Insurance Agents vs. Insurance Brokers

Most individuals buy insurance policies through insurance agents. These insurance agents are often individuals who work on behalf of one or multiple insurance companies. On the other hand, corporations usually tend to buy insurance from insurance brokers. Individual buyers have often heard of insurance brokers such as Willis, Aon Marsh, etc. However, they don’t know what the exact difference between an insurance broker and an insurance agent is. In this article, we will have a closer look at the role that both these types of intermediaries perform as well as the difference between them.

Insurance Agents Vs. Insurance Brokers?

The main difference between insurance agents and insurance brokers is who they represent.
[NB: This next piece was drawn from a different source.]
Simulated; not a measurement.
{"material": "amorphous Si₅₄Ca₄₆ oxide", "family": "silicate glasses and oxynitrides", "design": {"base": "Si", "second": "Ca", "second_percent": 46, "third": null, "third_percent": 0, "fourth": null, "fourth_percent": 0, "nitrogen": 0}, "nominal_atomic_percent": {"Ca": 18.11, "O": 60.63, "Si": 21.26}, "method": "One cell of this glass, which learned potentials quenched from the melt and DFT then relaxed. One cell's values scatter about the glass's. Springs kept the hot anions from pairing. So fast a quench leaves more disorder than a real glass has, and the composition may really crystallise or unmix. VASP then calculated the cells in r²SCAN+rVV10 at one k-point, without spin. A cell counts as relaxed if no force is over 0.15 eV/Å. A learned potential proposes how the ions follow a strain or a field, and directions in which it slides are pinned. That can leave one cell's modulus a fifth too high. The moduli are Voigt's averages, an upper bound. Neighbours are counted within 1.32 times the cation's usual distance to its three nearest anions, and their means are over the cations. The mean bond length averages each kind of bond's median. The formation energy is from the elements' crystals and molecules, whose runs had their own cutoff and k-meshes, with no correction. The electrons' responses are plain r²SCAN's. The spectrum is of independent electrons on a finer mesh, with the empty bands raised by HSE06's shift. Tauc's line is fitted where α is 30,000 to 200,000 per cm, and no gap is given where it ends well below the cells' lowest transitions. The index is at 633 nm, from ε∞ in a finite field, with that spectrum's dispersion.", "check_against_measurements": {"summary": "Against measurements on dense films and bulk glasses of oxides and oxynitrides, this method's mean error, and its root-mean-square error in a change, were: density 1% low and 5% (45 cases); Young's modulus 18% low and 21% (29 cases); index 1% high and 3% (34 cases); dielectric constant κ 3% low and 37% (76 cases); Tauc gap 13% low and 23% (31 cases, and 1 with no value). Over amorphous materials of all sorts, they were 1% high and 2% for 50 bond lengths, and 1% high and 13% for 53 coordination numbers. No formation energy or thermal conductivity was compared.", "properties": {"density": {"bar": "met", "least_change_taken_as_resolved": "12%"}, "Young's modulus": {"bar": "missed, with an error in a change of 21% (23% among films), against a bar of 11% and 64% for predicting no change", "least_change_taken_as_resolved": "26%"}, "refractive index": {"bar": "missed, with an error in a change of 4.1% among films, against a bar of 3.5% and 19% for predicting no change", "least_change_taken_as_resolved": "7%"}, "dielectric constant κ": {"bar": "missed, with an error in a change of 37% (45% among films), against a bar of 15% and 90% for predicting no change", "least_change_taken_as_resolved": "57%"}, "Tauc gap": {"bar": "missed, with an error in a change of 23%, against a bar of 9% and 39% for predicting no change", "least_change_taken_as_resolved": "26%"}, "mean bond length": {"bar": "missed, with an error in a change of 2.7% among films, against a bar of 2% and 22% for predicting no change", "least_change_taken_as_resolved": "4%"}, "mean coordination number": {"bar": "missed, with an error in a change of 13% (15% among films), against a bar of 10% and 69% for predicting no change", "least_change_taken_as_resolved": "17%"}}}, "atoms_in_the_cell": {"Ca": 18, "O": 60, "Si": 21}, "density_g_per_cm3": 2.726, "youngs_modulus_gpa": 83.466, "mean_coordination": 4.923, "mean_bond_length_angstrom": 2.048, "formation_energy_ev_per_atom": -3.218, "static_dielectric_constant": 7.217, "refractive_index": 1.614, "tauc_gap_ev": 6.336, "bulk_modulus_gpa": 64.325, "shear_modulus_gpa": 32.509, "electronic_dielectric_constant": 2.566, "hse06_gap_between_levels_at_gamma_ev": 5.654, "failures": [], "structure_from_the_learned_potential": {"cubic_cell_side_angstrom": 11.161, "positions_angstrom": {"Ca": [[7.206, 6.939, 2.251], [1.896, 1.706, 6.175], [5.133, 6.64, 4.99], [2.493, 4.923, 3.311], [8.957, 6.989, 10.139], [8.808, 7.791, 6.166], [1.613, 9.836, 3.647], [7.931, 1.124, 2.499], [10.246, 5.356, 3.288], [7.918, 10.419, 8.207], [3.489, 5.166, 7.966], [1.504, 0.891, 0.359], [10.053, 2.845, 8.458], [4.354, 1.714, 3.75], [4.441, 2.87, 0.287], [0.599, 4.474, 11.071], [4.954, 1.804, 8.439], [0.233, 8.973, 9.399]], "O": [[7.908, 10.347, 3.999], [5.463, 10.8, 4.762], [10.358, 9.799, 3.985], [4.967, 6.709, 7.24], [2.353, 7.737, 0.818], [3.468, 6.987, 3.163], [10.634, 5.02, 9.072], [6.083, 10.655, 2.352], [3.108, 5.569, 5.59], [2.634, 3.01, 7.828], [1.313, 2.941, 1.542], [9.899, 5.416, 6.555], [6.247, 1.669, 10.529], [7.235, 7.866, 0.169], [0.715, 2.457, 9.769], [5.344, 7.992, 9.464], [6.017, 0.084, 7.42], [6.465, 2.59, 3.184], [1.809, 9.444, 8.076], [8.881, 5.198, 1.211], [7.908, 4.317, 10.036], [6.204, 8.327, 3.809], [3.994, 9.679, 6.57], [10.177, 7.455, 8.082], [2.038, 8.098, 5.701], [3.197, 1.638, 9.993], [10.805, 2.37, 6.339], [0.989, 0.62, 2.699], [9.21, 10.156, 6.352], [0.737, 6.023, 4.592], [3.699, 9.468, 2.203], [4.116, 1.247, 6.133], [9.113, 9.344, 9.936], [4.28, 3.714, 2.46], [8.858, 3.689, 4.997], [7.122, 6.225, 8.689], [8.448, 2.574, 0.606], [4.928, 7.43, 0.972], [8.293, 0.148, 0.375], [2.219, 2.572, 4.068], [2.68, 4.225, 10.137], [1.202, 6.101, 7.276], [8.577, 1.348, 9.221], [6.403, 4.222, 1.058], [10.849, 2.925, 3.614], [5.217, 9.852, 0.063], [11.114, 7.291, 10.995], [5.504, 4.015, 8.726], [7.515, 5.968, 5.698], [9.336, 1.094, 4.529], [3.964, 0.801, 1.483], [10.989, 10.622, 11.129], [1.748, 10.666, 5.665], [7.898, 3.96, 7.487], [9.234, 9.342, 1.556], [0.815, 5.76, 1.792], [6.193, 5.336, 3.426], [0.355, 8.314, 2.331], [7.083, 8.462, 7.435], [9.207, 7.444, 3.427]], "Si": [[2.351, 9.483, 6.605], [7.822, 1.456, 10.62], [5.746, 8.299, 10.986], [1.095, 2.2, 2.955], [0.841, 7.238, 1.154], [7.933, 4.133, 0.494], [10.02, 2.525, 4.98], [3.621, 7.826, 1.847], [2.258, 2.828, 9.384], [6.36, 9.883, 3.786], [9.997, 8.685, 2.81], [9.463, 10.155, 0.121], [4.901, 11.001, 6.307], [6.971, 4.605, 8.714], [8.431, 4.786, 6.161], [1.766, 6.46, 5.727], [6.079, 7.418, 8.111], [5.862, 4.003, 2.651], [10.809, 5.996, 7.813], [9.26, 10.655, 4.872], [4.707, 10.559, 1.431]]}}, "structure_relaxed_by_dft": {"cubic_cell_side_angstrom": 11.142, "positions_angstrom": {"Ca": [[7.219, 6.93, 2.251], [1.889, 1.71, 6.173], [5.122, 6.622, 4.976], [2.48, 4.904, 3.311], [8.948, 6.961, 10.12], [8.801, 7.775, 6.139], [1.628, 9.821, 3.631], [7.911, 1.121, 2.503], [10.223, 5.345, 3.279], [7.907, 10.397, 8.194], [3.479, 5.161, 7.951], [1.494, 0.877, 0.348], [10.029, 2.84, 8.443], [4.345, 1.709, 3.756], [4.4, 2.886, 0.302], [0.574, 4.455, 11.066], [4.942, 1.801, 8.441], [0.222, 8.968, 9.384]], "O": [[7.903, 10.326, 4.013], [5.455, 10.774, 4.767], [10.358, 9.788, 3.985], [4.953, 6.693, 7.219], [2.355, 7.717, 0.806], [3.46, 6.967, 3.156], [10.604, 5.01, 9.063], [6.078, 10.652, 2.36], [3.1, 5.548, 5.581], [2.619, 3.019, 7.81], [1.341, 2.932, 1.528], [9.879, 5.408, 6.543], [6.224, 1.677, 10.526], [7.239, 7.839, 0.168], [0.698, 2.442, 9.75], [5.352, 7.995, 9.432], [6.006, 0.085, 7.433], [6.453, 2.586, 3.182], [1.797, 9.45, 8.068], [8.868, 5.198, 1.21], [7.897, 4.314, 10.016], [6.188, 8.307, 3.787], [3.992, 9.649, 6.571], [10.16, 7.45, 8.071], [2.034, 8.081, 5.696], [3.186, 1.644, 9.978], [10.79, 2.385, 6.323], [0.99, 0.61, 2.683], [9.221, 10.146, 6.359], [0.724, 6.01, 4.586], [3.705, 9.449, 2.191], [4.107, 1.239, 6.138], [9.08, 9.32, 9.92], [4.266, 3.714, 2.466], [8.847, 3.696, 4.963], [7.122, 6.222, 8.657], [8.438, 2.567, 0.609], [4.925, 7.408, 0.953], [8.266, 0.141, 0.388], [2.218, 2.558, 4.066], [2.652, 4.23, 10.122], [1.2, 6.085, 7.27], [8.559, 1.343, 9.21], [6.386, 4.212, 1.049], [10.84, 2.924, 3.588], [5.232, 9.84, 0.065], [11.084, 7.281, 10.978], [5.487, 4.018, 8.708], [7.493, 5.969, 5.685], [9.324, 1.099, 4.521], [3.958, 0.81, 1.483], [10.958, 10.592, 11.124], [1.759, 10.652, 5.641], [7.885, 3.946, 7.463], [9.207, 9.307, 1.566], [0.815, 5.742, 1.79], [6.194, 5.337, 3.413], [0.364, 8.293, 2.333], [7.07, 8.455, 7.383], [9.2, 7.43, 3.455]], "Si": [[2.347, 9.467, 6.595], [7.799, 1.449, 10.61], [5.753, 8.286, 10.959], [1.104, 2.19, 2.941], [0.843, 7.222, 1.151], [7.92, 4.127, 0.493], [10.01, 2.532, 4.955], [3.623, 7.807, 1.837], [2.24, 2.829, 9.365], [6.356, 9.865, 3.787], [9.988, 8.669, 2.821], [9.428, 10.123, 0.133], [4.896, 10.973, 6.311], [6.962, 4.6, 8.692], [8.412, 4.781, 6.138], [1.76, 6.446, 5.718], [6.073, 7.413, 8.075], [5.852, 4.0, 2.648], [10.787, 5.987, 7.804], [9.26, 10.643, 4.875], [4.709, 10.551, 1.425]]}}, "run_times": ["melt and quench on the learned potential PET-MAD-S 1.6 (with VASP's single points, to correct its pressure), 6 runs (99 atoms): 5,207 to 6,918 s each on 4 vCPUs (AMD EPYC).", "r²SCAN+rVV10 relaxation in VASP, 6 runs (99 atoms): 502 to 2,228 s each on 16 vCPUs (AMD EPYC).", "r²SCAN response to a field in VASP, 4 runs (99 atoms): 936 to 1,716 s each on 16 vCPUs (AMD EPYC, Intel Xeon).", "r²SCAN+rVV10 force constants in VASP, 4 runs (99 atoms): 556 to 968 s each on 16 vCPUs (AMD EPYC, Intel Xeon).", "r²SCAN+rVV10 elastic constants in VASP, 6 runs (99 atoms): 970 to 2,427 s each on 16 vCPUs (AMD EPYC).", "HSE06 levels in VASP, 4 runs (99 atoms): 161 to 261 s each on 16 vCPUs (AMD EPYC, Intel Xeon).", "r²SCAN optical spectrum in VASP, 4 runs (99 atoms): 667 to 1,109 s each on 16 vCPUs (AMD EPYC)."]}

Simply put, insurance agents represent the seller, i.e. the insurance companies. There are captive agents who represent only one seller. Also, there are independent agents who represent multiple sellers of insurance. In each of these cases, insurance agents are authorized by insurance companies to enter into agreements on their behalf.

Insurance companies have agreements with insurance agents which allow these agents to take certain pre-defined types of risk on behalf of the insurer. Other, more crucial types of risks are generally excluded from this agreement.

Insurance brokers, on the other hand, represent the buying side. This means that these brokers are appointed by buyers of insurance. This is why most brokers have huge corporations as their clients. Since insurance brokers buy insurance in bulk, they have a lot of bargaining power and can force insurance companies to lower prices.

Insurance brokers are also required to provide a lot of specialized services to these corporate buyers of insurance. This is the reason why there are very few (if any) individual insurance brokers. Insurance broking firms are usually corporations that deal with insurance companies on behalf of other mega-corporations.

Hence, it would also be accurate to say that insurance agents mostly serve in the retail market whereas insurance brokers tend to provide their services to wholesale buyers of insurance.

Remuneration: Insurance Agents Vs. Insurance Brokers

Some captive insurance agents receive a fixed salary from insurance companies. However, most insurance agents make money via commissions. They receive various types of commissions from insurance companies. Firstly, they receive the regular commission which is paid when customers renew their policy every year. Then, they also receive more commission for bringing in new business.

Insurance companies tend to pay more money to agents for new policies. This is done so that the insurance agents keep striving for new business. Also, if insurance agents get volume commissions after they underwrite a particular level of business. For instance, they get an additional 3% commission if they underwrite $100,000 in a financial year. These extra commissions act as sales bonuses and keep the insurance agents motivated to bring in more business.

Insurance brokers receive their payout via brokerage. Brokerage is very similar to commission in the fact that it is paid out based on the underlying value of the policy. However, brokerage is paid by the buyer. Also, since the underwriting happens in bulk, the rate at which brokerage is charged is much lower as compared to commissions. Also, when people buy policies through insurance brokers, they are aware about the exact quantity of money that is being paid to the broker. In case of an insurance agent, the buyer really doesn’t know the rate of commission that is being charged by the agent.

Some insurance companies also started paying a contingent fee to insurance brokers. This fee was paid out if the broker provided a certain level of business to the insurance company. This was very similar to the volume based commissions which are paid to insurance agents. However, receiving any kind of remuneration from insurance companies builds an inherent conflict of interest in the business model of insurance brokers. Hence, these payments have attracted a lot of controversy on ethical grounds.

Critics of the so-called “contingent fee” believed that brokers were starting to channel business to certain insurance companies even though it was not in the buyer’s best interest. This is the reason why most reputed brokers abstain from collecting any contingent fee even if the insurance company is willing to pay such a fee.

Accountability: Insurance Agents Vs. Insurance Brokers

In the eyes of the law, insurance agents are considered to be an extension of the insurance company. This is the reason why companies are held liable for the actions of their agents. This means that insurance companies can be sued if it is found that their agent has provided misleading information to the customer. This is the reason why insurance companies spend a lot of money in order to train their agents to comply with the law.

On the other hand, insurance brokers are considered to be individual entities. Hence, if an insurance broker provides misinformation to a buyer, the insurance company cannot be sued. Since the company does not pay money to the broker, it is not liable for its actions. In such cases, the insurance broking firm itself may face a lawsuit. If willful misconduct is found, the insurance broker’s license can also be canceled.

To sum it up, insurance brokers and insurance agents are both intermediaries that work in order to sell insurance products. Their roles are similar however not exactly the same.